How China’s State-Run Media Foretold the Trade War Stand-off

After a year of drama, the US-China trade war is back to square one. Tariffs still hurt companies and consumers in both economies. Huawei, the alleged US national security threat, was reprieved, much like its peer ZTE. And efforts to reduce the US trade deficit with China, President Trump’s biggest grudge on trade, made a prominent return to the center of the bargaining table.

The hawks who were expecting the pressure campaign to change Chinese behavior might be disappointed by the stand-off. But to those who have followed the Policy Change Index (PCI), our machine learning program that predicts China’s policy directions by “reading” its news propaganda, this should be no surprise. As we have predicted, time and again, China has long been drifting away from the structural changes the US demands.

The prediction was not based on our subjective assessment; it was deduced from the nature of China’s model of governance—a paradigm created by Vladimir Lenin a century ago. And there’s a lot more this paradigm can tell us in the future.

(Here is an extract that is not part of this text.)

depth"}, "°C": [100, 150, 200, 250, 300, 350, 400], "Ta in a cycle": [0, 0, 0.018, 0.38, 0.041, 0.3, 0.75], "Si in a cycle": [0, 0, 0.035, 0.76, 0.081, 0.59, 1.5], "Ta from the precursor alone": [0, 0, 0, -0.027, "etches all within reach", "etches all within reach", "etches all within reach"], "still_changing_in_the_last_cycle": "50 to 125 °C", "where_the_layer_swings_from_cycle_to_cycle_so_that_the_last_ones'_mean_is_given": "175 °C", "at_225_°C_where_the_cycles_give_no_growth": {"left_on_each_nm2": {"Si*": 16, "TaBr*": 2.6, "Br*": 1.7, "H*": 1.6}, "most_limiting_step": "TaBr* → Ta* + Br*, in the dose and purge of SiH4. Its barrier on the bare face is 1.53 eV. Made ten times faster both ways, it raises the growth a few cycles later from 0.066 to 0.61, the most of 13 tried that pile up no residue. Over the last 20 of 200 more cycles the mean growth is 0.61 with that haste, and 0.066 without. It makes a bare adatom, which real growth may not need."}}, "optB88-vdW": {"outcomes": {"50 to 175 °C": "no growth of TaSi2", "200 to 300 °C": "self-limited growth", "325 to 375 °C": "self-limited growth; a dose converts or removes nearly all of the main solid within reach, so the amounts may depend on that assumed depth", "400 to 650 °C": "etching; a dose converts or removes nearly all of the main solid within reach, so the amounts may depend on that assumed depth"}, "°C": [100, 150, 200, 250, 300, 350, 400], "Ta in a cycle": [0, 0, 0.17, 1.7, 0.64, 0.91, -2.2], "Si in a cycle": [0, 0.0061, 0.34, 3.4, 1.3, 1.8, -4.4], "Ta from the precursor alone": [0, 0, 0, -0.039, "etches all within reach", "etches all within reach", "etches all within reach"], "still_changing_in_the_last_cycle": "50 and 150 °C", "where_the_layer_swings_from_cycle_to_cycle_so_that_the_last_ones'_mean_is_given": "175 °C", "at_175_°C_where_the_cycles_give_no_growth": {"left_on_each_nm2": {"Si*": 16, "TaBr*": 3.5, "TaBr2*": 0.73, "H*": 0.47}}}, "RPBE": {"outcomes": {"50 to 650 °C": "no growth of TaSi2"}, "°C": [100, 150, 200, 250, 300, 350, 400], "Ta in a cycle": [0, 0, 0, 0.016, 0.043, 0.056, 0.067], "Si in a cycle": [0, 0, 0, 0.032, 0.086, 0.11, 0.13], "Ta from the precursor alone": [0, 0, 0, 0, 0.027, -0.0081, -0.0057], "still_changing_in_the_last_cycle": "50 °C", "at_400_°C_where_the_cycles_give_no_growth": {"left_on_each_nm2": {"Si*": 16}, "most_limiting_step": "TaBr5* → TaBr4* + Br*, in the dose and purge of TaBr5. Its barrier on the bare face is 0.32 eV. Made ten times faster both ways, it raises the growth a few cycles later from 0.067 to 0.57, the most of 12 tried that pile up no residue. Over the last 20 of 200 more cycles the mean growth is 0.57 with that haste, and 0.067 without."}}, "rev-vdW-DF2, if every adsorbate crowds every other": {"50 to 175 °C": "no growth of TaSi2", "200 to 275 °C": "self-limited growth", "300 to 650 °C": "no growth of TaSi2"}, "rev-vdW-DF2, if a metal atom can join or leave the film with one halogen, as at a kink": {"50 °C": "self-limited growth, off the film's composition", "75 °C": "self-limited growth; a dose converts or removes nearly all of the main solid within reach, so the amounts may depend on that assumed depth", "100 to 325 °C": "self-limited growth", "350 to 375 °C": "self-limited growth; a dose converts or removes nearly all of the main solid within reach, so the amounts may depend on that assumed depth", "400 to 650 °C": "etching; a dose converts or removes nearly all of the main solid within reach, so the amounts may depend on that assumed depth"}}, "one_simulated_cycle": {"about": "Cycle 3 of rev-vdW-DF2's simulation at 300 °C, on each nm². Only the largest amounts are given.", "doses": [{"dose": "TaBr5", "gases_given_off_less_taken_up": {"TaBr5(g)": -17, "TaBr4(g)": 15, "SiBr2(g)": 8.6}, "left_after_its_purge": {"Br*": 4.5, "SiBr*": 4.0, "Si*": 1.5, "TaBr3*": 0.35, "TaBr2*": 0.14}, "change_in_solids": {"TaSi2(s)": 0.72, "Ta5Si3(s)": 0.044}}, {"dose": "SiH4", "gases_given_off_less_taken_up": {"H2(g)": 26, "SiH4(g)": -15, "SiH3Br(g)": 2.2, "SiBr2(g)": 0.81, "SiH2Br2(g)": 0.33, "HBr(g)": 0.14}, "left_after_its_purge": {"Si*": 16, "Br*": 5.2}, "change_in_solids": {"TaSi2(s)": 0.75, "Ta5Si3(s)": -0.044}}, {"dose": "H2", "gases_given_off_less_taken_up": {"HBr(g)": 0.33, "H2(g)": -0.23, "SiBr2(g)": 0.15, "SiH3Br(g)": 0.043}, "left_after_its_purge": {"Si*": 16, "Br*": 4.5}, "change_in_solids": {}}]}, "simulated_window_up_to_400_°C": {"rev-vdW-DF2": "200 to 400 °C", "r²SCAN+rVV10": "250 to 275 and 350 to 400 °C", "optB88-vdW": "200 to 375 °C", "RPBE": "none", "agreement": "The functionals disagree on whether there is one.", "rev-vdW-DF2, if every adsorbate crowds every other": "200 to 275 °C", "rev-vdW-DF2, if a metal atom can join or leave the film with one halogen, as at a kink": "75 to 375 °C"}}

The chart below shows the recently-updated PCI for China, up to the second quarter of the year. The spikes indicate upcoming policy changes, and the labels show the major historical changes.

Figure: PCI for China, 1951 Q1 to 2019 Q2

Through two recent upticks—the first quarters of 2018 and 2019—we have predicted that Chinese President Xi’s policy would be increasingly hardline in both domestic issues and foreign affairs, including in how China handles its relations with the US. More importantly, this has been the case both before and after the trade war started; President Trump’s pressure campaign has not worked.

The PCI is able to predict Chinese policy because of the way that Leninist regimes are governed. In short, the authority of the Communist Party rests on its self-proclaimed superior ability to “guide” the masses in the “right direction.” And news propaganda is the predominant channel through which such “guidance” is delivered. Therefore, by deciphering changes in the state media, the machine learning program is effectively predicting policy changes to come.

Since Lenin’s time, the Party has never been shy to assert its superiority over the people.  As Lenin said in the early days of the Soviet Union, “the whole task of the Communists is to be able to convince the backward elements.” Just so we are on the same page, the “backward elements” means you and me—the regular folks—who are presumably incapable of pursuing their own happiness if left to their own devices.

Such “guidance” really makes a difference, according to Josef Stalin, because the Party can then “convince the masses by their own experience that its policy is sound, thus ensuring the support of the working class and inducing the broad masses of the workers to follow its lead.”

One cannot overemphasize the importance of state-run media in delivering the Party’s “guidance.” To Lenin, for example, it is a fundamental necessity “to transform the press from an organ which primarily reports the political news of the day into a serious organ for the economic education of the mass of the population.” For this reason, Lenin despised and rejected the notion of objectivity in news reporting. Instead, news organizations were put under direct control of the Soviet Communist Party’s proudly named Department of Propaganda and Agitation.

The persistence of the century-old Soviet model is impressive. China, the world’s second-largest economy, is known to have closely followed this paradigm for decades. Mao Zedong, to whom many have compared President Xi, asserted in the early years of the People’s Republic that “newspapers must be run by politicians.” They were, and they still are.

At the beginning of China’s economic reforms in the late 1970s, many hoped—somewhat naively—that China would soon become an open society as its economy opened up. That ship won’t sail by the Communist playbook.

It’s easy to dismiss such a system entirely just because we hold very different values. Yet understanding how the Chinese system works can provide valuable information on its behavior and future directions. For this reason, we maintain a monthly newsletter on the PCI project so our readers will be informed of what the “Big Brother” is up to next. (Those interested can sign up here).

President Trump’s trade war against China is undoubtedly risky; it tries to change the Chinese government’s behavior by hurting both economies. While it’s too soon to tell how it will end, one thing is certain: reading the Chinese tea leaves is indispensable for President Trump’s brinkmanship.